Spark Shell

Example 1 - Process Data from List:

scala> val pairs = sc.parallelize( List(
("This", 2),
("is", 3),
("Spark", 5),
("is", 3)
) )
...
scala> pairs.collect().foreach(println)
(This,2)
(is,3)
(Spark,5)
(is,3)
// Reduce Pairs by Keys:
scala> val pair1 = pairs.reduceByKey((x,y) => x+y, 4)
...
scala> pair1.collect.foreach(println)
(Spark,5)
(is,6)
(This,2)
// Decrease values by 1:
scala> val pair2 = pairs.mapValues( x=>x-1 )
scala> pair2.collect.foreach(println)
(This,1)
(is,2)
(Spark,4)
(is,2)
// Group Values by Keys:
scala> pairs.groupByKey.collect().foreach(println)
(Spark,CompactBuffer(5))
(is,CompactBuffer(3, 3))
(This,CompactBuffer(2))

### EXERCISE PROMPT
In the Spark Shell text, what value is printed for the key "is" after the pairs are reduced by keys?

### PROVIDED MATERIAL

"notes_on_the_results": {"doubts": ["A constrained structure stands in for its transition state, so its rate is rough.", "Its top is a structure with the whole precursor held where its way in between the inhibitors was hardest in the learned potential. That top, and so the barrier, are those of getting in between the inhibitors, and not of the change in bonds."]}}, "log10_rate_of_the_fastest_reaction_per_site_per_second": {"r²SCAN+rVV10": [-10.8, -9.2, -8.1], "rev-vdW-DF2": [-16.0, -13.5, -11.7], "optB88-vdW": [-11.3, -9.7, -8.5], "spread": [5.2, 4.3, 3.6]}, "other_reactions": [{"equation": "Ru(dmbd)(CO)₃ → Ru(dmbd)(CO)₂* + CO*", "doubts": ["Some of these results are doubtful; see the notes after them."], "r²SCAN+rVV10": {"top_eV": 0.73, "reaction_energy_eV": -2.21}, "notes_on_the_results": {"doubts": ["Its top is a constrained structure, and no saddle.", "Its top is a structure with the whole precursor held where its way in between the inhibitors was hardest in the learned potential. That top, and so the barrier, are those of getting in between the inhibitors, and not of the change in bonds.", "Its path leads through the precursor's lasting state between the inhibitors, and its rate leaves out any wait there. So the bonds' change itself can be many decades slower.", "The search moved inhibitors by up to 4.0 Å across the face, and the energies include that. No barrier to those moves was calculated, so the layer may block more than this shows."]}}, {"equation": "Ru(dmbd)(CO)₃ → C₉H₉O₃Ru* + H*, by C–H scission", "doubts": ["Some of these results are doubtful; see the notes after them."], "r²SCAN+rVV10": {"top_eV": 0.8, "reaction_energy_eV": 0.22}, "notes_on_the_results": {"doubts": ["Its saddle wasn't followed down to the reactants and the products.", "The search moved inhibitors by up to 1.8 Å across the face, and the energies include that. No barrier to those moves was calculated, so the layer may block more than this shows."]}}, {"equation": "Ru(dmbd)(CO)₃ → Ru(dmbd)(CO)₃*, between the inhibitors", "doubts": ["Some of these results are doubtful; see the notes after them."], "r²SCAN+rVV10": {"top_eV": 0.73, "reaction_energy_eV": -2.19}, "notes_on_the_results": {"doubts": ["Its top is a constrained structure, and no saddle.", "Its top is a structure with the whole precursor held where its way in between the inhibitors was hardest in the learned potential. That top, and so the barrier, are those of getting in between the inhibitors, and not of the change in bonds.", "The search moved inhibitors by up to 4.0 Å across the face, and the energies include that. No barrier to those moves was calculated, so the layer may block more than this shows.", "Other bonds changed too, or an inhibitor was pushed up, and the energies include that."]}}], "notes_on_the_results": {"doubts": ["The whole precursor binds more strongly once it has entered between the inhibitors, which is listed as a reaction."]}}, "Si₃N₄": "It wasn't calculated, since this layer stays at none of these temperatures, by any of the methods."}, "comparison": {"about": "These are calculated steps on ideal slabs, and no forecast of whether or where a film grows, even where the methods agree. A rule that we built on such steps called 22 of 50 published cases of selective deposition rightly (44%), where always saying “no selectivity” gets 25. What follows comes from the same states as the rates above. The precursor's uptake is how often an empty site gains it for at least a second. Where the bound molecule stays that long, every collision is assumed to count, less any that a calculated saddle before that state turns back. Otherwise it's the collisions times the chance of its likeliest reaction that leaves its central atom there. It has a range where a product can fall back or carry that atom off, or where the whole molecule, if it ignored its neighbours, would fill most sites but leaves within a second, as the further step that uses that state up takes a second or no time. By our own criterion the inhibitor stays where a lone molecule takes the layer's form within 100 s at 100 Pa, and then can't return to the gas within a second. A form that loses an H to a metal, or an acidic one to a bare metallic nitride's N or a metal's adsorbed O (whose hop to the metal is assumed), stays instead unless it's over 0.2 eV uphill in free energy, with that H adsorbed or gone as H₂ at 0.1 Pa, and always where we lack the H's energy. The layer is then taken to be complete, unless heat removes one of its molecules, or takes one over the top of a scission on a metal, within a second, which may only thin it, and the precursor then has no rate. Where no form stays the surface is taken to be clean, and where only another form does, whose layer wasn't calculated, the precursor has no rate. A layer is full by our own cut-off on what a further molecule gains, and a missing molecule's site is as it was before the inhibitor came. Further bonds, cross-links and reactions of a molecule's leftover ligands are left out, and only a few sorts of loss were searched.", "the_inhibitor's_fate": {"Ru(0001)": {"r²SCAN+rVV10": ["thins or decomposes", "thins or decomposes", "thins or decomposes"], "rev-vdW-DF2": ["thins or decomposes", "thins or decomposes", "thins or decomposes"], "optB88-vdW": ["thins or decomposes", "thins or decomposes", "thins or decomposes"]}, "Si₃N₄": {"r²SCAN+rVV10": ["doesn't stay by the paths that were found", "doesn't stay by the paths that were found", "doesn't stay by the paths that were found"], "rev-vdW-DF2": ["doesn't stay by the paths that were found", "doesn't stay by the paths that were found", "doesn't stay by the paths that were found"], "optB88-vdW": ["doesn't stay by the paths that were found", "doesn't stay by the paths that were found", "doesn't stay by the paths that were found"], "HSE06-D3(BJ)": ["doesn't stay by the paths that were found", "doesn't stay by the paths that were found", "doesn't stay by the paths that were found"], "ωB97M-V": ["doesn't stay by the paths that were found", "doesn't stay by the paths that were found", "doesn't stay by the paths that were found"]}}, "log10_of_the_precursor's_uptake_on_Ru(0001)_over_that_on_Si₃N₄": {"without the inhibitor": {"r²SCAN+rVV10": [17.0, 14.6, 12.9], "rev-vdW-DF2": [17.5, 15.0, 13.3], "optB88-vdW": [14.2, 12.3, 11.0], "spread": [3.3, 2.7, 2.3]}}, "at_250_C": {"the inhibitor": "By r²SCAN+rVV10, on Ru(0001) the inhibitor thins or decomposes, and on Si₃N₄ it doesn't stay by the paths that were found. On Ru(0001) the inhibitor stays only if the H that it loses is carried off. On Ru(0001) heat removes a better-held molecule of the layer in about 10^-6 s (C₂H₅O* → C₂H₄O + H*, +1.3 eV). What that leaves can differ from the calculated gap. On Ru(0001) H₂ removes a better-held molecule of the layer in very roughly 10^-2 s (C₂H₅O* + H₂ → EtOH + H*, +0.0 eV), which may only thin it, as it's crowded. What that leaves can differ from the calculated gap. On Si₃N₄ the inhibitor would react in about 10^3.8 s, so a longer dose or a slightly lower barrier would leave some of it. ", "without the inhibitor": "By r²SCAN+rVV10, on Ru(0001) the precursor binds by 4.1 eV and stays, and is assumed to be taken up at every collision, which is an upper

### TASK SOLUTION
6